We can calculate by using these modes as follows:

1. Prepare a minimal input file

   You can choose a model (the Heisenberg model, the Hubbard model, etc.) and a lattice (the square lattice, the triangular lattice, etc.) from ones provided; you can specify some parameters (such as the first/second nearest neighbor hopping integrals, the on-site Coulomb integral, etc.) for them. The input file format is described in Input files for Standard mode.

2. Run

   Run a executable vmc.out in terminal by specifying the name of input file written in previous step (option -s is required).

   $ mpiexec -np number-of-processes Path/vmc.out -s Input-file-name
   

   When you use a queuing system in workstations or super computers, sometimes the number of processes is specified as an argument for the job-submitting command. If you need more information, please refer manuals for your system.

3. Watch calculation logs

   Log files are outputted in the output/ directory which is automatically made in the directory for a calculation scenario. The details of output files are shown in Output files.

4. Results

   If the calculation is finished normally, the result files are outputted in the output/ directory. The details of output files are shown in Output files.
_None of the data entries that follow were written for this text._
roles) is calculated with DFT (PBEsol) (remark: the same calculation in r2SCAN+rVV10 missed its lab check; real films switch at far lower fields), the intrinsic coercive field for forward switching, from the steepest slope of the energy path is 6.8 MV/cm and the Ec,int from the path's maximum slope, backward direction is 3.2 MV/cm. When polar orthorhombic (Pca21) Hf0.5Zr0.5O2 with Dy on 6.25% of the cation sites and compensating vacancies on 1.56% of the O sites (stress-free, one quasi-random Hf15Zr15Dy2O63 cell, uniform polarization reversal with the polar and spacer layers swapping roles) is calculated with DFT (PBEsol) (remark: the same calculation in r2SCAN+rVV10 missed its lab check; real films switch at far lower fields), the intrinsic coercive field for forward switching, from the steepest slope of the energy path is 10.1 MV/cm and the Ec,int from the path's maximum slope, backward direction is 8.2 MV/cm. When polar orthorhombic (Pca21) Hf0.5Zr0.5O2 with Gd on 6.25% of the cation sites and compensating vacancies on 1.56% of the O sites ((111) film at -3% biaxial strain, one quasi-random Hf15Zr15Gd2O63 cell, uniform polarization reversal with the polar and spacer layers swapping roles) is calculated with r2SCAN meta-GGA (remark: the same calculation in r2SCAN+rVV10 missed its lab check; real films switch at far lower fields), the intrinsic coercive field for forward switching, from the steepest slope of the energy path is 8.7 MV/cm and the Ec,int from the path's maximum slope, backward direction is 4.5 MV/cm. We ran DFT (PBEsol) on wurtzite-type GaN with scandium substituted on 8.33% of the cation sites (σ = 0, Ga44Sc4N48 SQS (one configuration), homogeneous P reversal, wurtzite → h-BN-like → inverted wurtzite) (remark: the same calculation in r2SCAN+rVV10 missed its lab check; real films switch at far lower fields) and found that its intrinsic coercive field for forward switching, from the steepest slope of the energy path is 34.2 MV/cm and its Ec,int from the path's maximum slope, backward direction is 34.5 MV/cm. We ran DFT-LDA on polar orthorhombic (Pca21) ZrO2 with Ti on 6.25% of the cation sites (Zr30Ti2O64 SQS (one configuration), (001) film strained biaxially by +2%, collective polarization reversal with role reversal of polar and spacer layers) (remark: the same calculation in r2SCAN+rVV10 missed its lab check; probably an upper bound; real films switch at far lower fields) and found that its intrinsic coercive field for forward switching, from the steepest slope of the energy path is 33.8 MV/cm and its Ec,int from the path's maximum slope, backward direction is 26.5 MV/cm.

{"compound": "Ca2AgGaTe4", "space_group": "I-42m, no. 121", "method": "r²SCAN+rVV10", "net magnetization [μB/atom]": 0.00}
{"compound": "ZnGa5TiN7", "space_group": "P1, no. 1", "method": "DFT (r2SCAN)", "net magnetization [μB/atom]": 0.00}
{"compound": "Ir6BeZnGa4", "space_group": "P4mm, no. 99", "method": "DFT (PBEsol)", "net magnetization [μB/atom]": 0.00}
{"compound": "Y2CICl", "space_group": "P3m1, no. 156", "method": "rev-vdW-DF2", "net magnetization [μB/atom]": 0.00}
{"compound": "V9W5Se24", "space_group": "Pmm2, no. 25", "method": "DFT (r2SCAN)", "remark": "the magnetic order is undecided", "net magnetization [μB/atom]": 0.12}
{"compound": "BaScON", "space_group": "Pmmn, no. 59", "method": "r²SCAN+rVV10", "net magnetization [μB/atom]": 0.00}
{"compound": "K3Mo2O8", "space_group": "C2/m", "method": "r²SCAN+U", "remark": "the magnetic order is undecided", "net magnetization [μB/atom]": 0.08}
{"compound": "Lu2HgSe2S2", "space_group": "C2/m", "method": "r²SCAN+rVV10", "net magnetization [μB/atom]": 0.00}
{"compound": "K24Mg3HgI32", "space_group": "Pm-3m", "method": "r²SCAN+rVV10", "net magnetization [μB/atom]": 0.00}
{"compound": "KLiCdTe2", "space_group": "Cmc2_1, no. 36", "method": "r²SCAN+rVV10", "net magnetization [μB/atom]": 0.00}
{"compound": "SrMg2Ga2N4", "space_group": "P4/m, no. 83", "method": "DFT (r2SCAN)", "net magnetization [μB/atom]": 0.00}
{"compound": "VSbO5", "space_group": "Pnna", "method": "DFT (r2SCAN)", "net magnetization [μB/atom]": 0.00}
{"compound": "MnCo2Ir5", "space_group": "Amm2, no. 38", "method": "DFT (r2SCAN)", "net magnetization [μB/atom]": 0.00}
{"compound": "K2Pb2Te3", "space_group": "C2/c, no. 15", "method": "r²SCAN+rVV10", "net magnetization [μB/atom]": 0.00}
{"compound": "Ti47VGe47B", "space_group": "Pm, no. 6", "method": "DFT (r2SCAN)", "remark": "the magnetic order is undecided", "net magnetization [μB/atom]": 0.00}
{"compound": "K2TiS3", "space_group": "Cmcm", "method": "r²SCAN+rVV10", "net magnetization [μB/atom]": 0.00}
{"compound": "CsBaBiTeO6", "space_group": "F-43m, no. 216", "method": "DFT (r2SCAN)", "net magnetization [μB/atom]": 0.00}
{"compound": "Sr2ZnGe2OSe6", "space_group": "P-42_1m, no. 113", "method": "r²SCAN+rVV10", "net magnetization [μB/atom]": 0.00}
{"compound": "RbSc4B6O2", "space_group": "R-3m, no. 166", "method": "r²SCAN+rVV10", "net magnetization [μB/atom]": 0.00}
{"compound": "PbBO3", "space_group": "R-3, no. 148", "method": "DFT (r2SCAN)", "net magnetization [μB/atom]": 0.00}
{"compound": "BaPd", "space_group": "P6_3/mmc, no. 194", "method": "DFT (PBEsol)", "net magnetization [μB/atom]": 0.00}
{"compound": "LiCu3BeSi2SeS6", "space_group": "Cc, no. 9", "method": "hybrid DFT (HSE06)", "net magnetization [μB/atom]": 0.00}
{"compound": "Ba3Lu2O6", "space_group": "I4/mmm, no. 139", "method": "DFT (r2SCAN)", "net magnetization [μB/atom]": 0.00}
{"compound": "MgHg4SeS4", "space_group": "I-4", "method": "DFT (r2SCAN)", "net magnetization [μB/atom]": 0.00}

5. Prepare and run Expert mode

   In the above case, the calculation starts as soon as input files for Expert mode are generated. If we only generate files without starting the calculation, we can use a executable vmcdry.out as follows (MPI is not used in this step):

   $ Path/vmcdry.out Input-file-name
   

   Then, we can edit generated files by hand and run a executable vmc.out with namelist.def as an argument (option -e is required) as follows:

   $ mpiexec -np number-of-processes Path/vmc.out -e namelist.def
   

Note

The number of threads for OpenMP

If you specify the number of OpenMP threads for mVMC, you should set it as follows (in case of 16 threads) before the running:

$ export OMP_NUM_THREADS=16

Printing version ID

By using -v option as follows, you can check which version of mVMC you are using.

$ PATH/vmcdry.out -v
$ PATH/vmc.out -v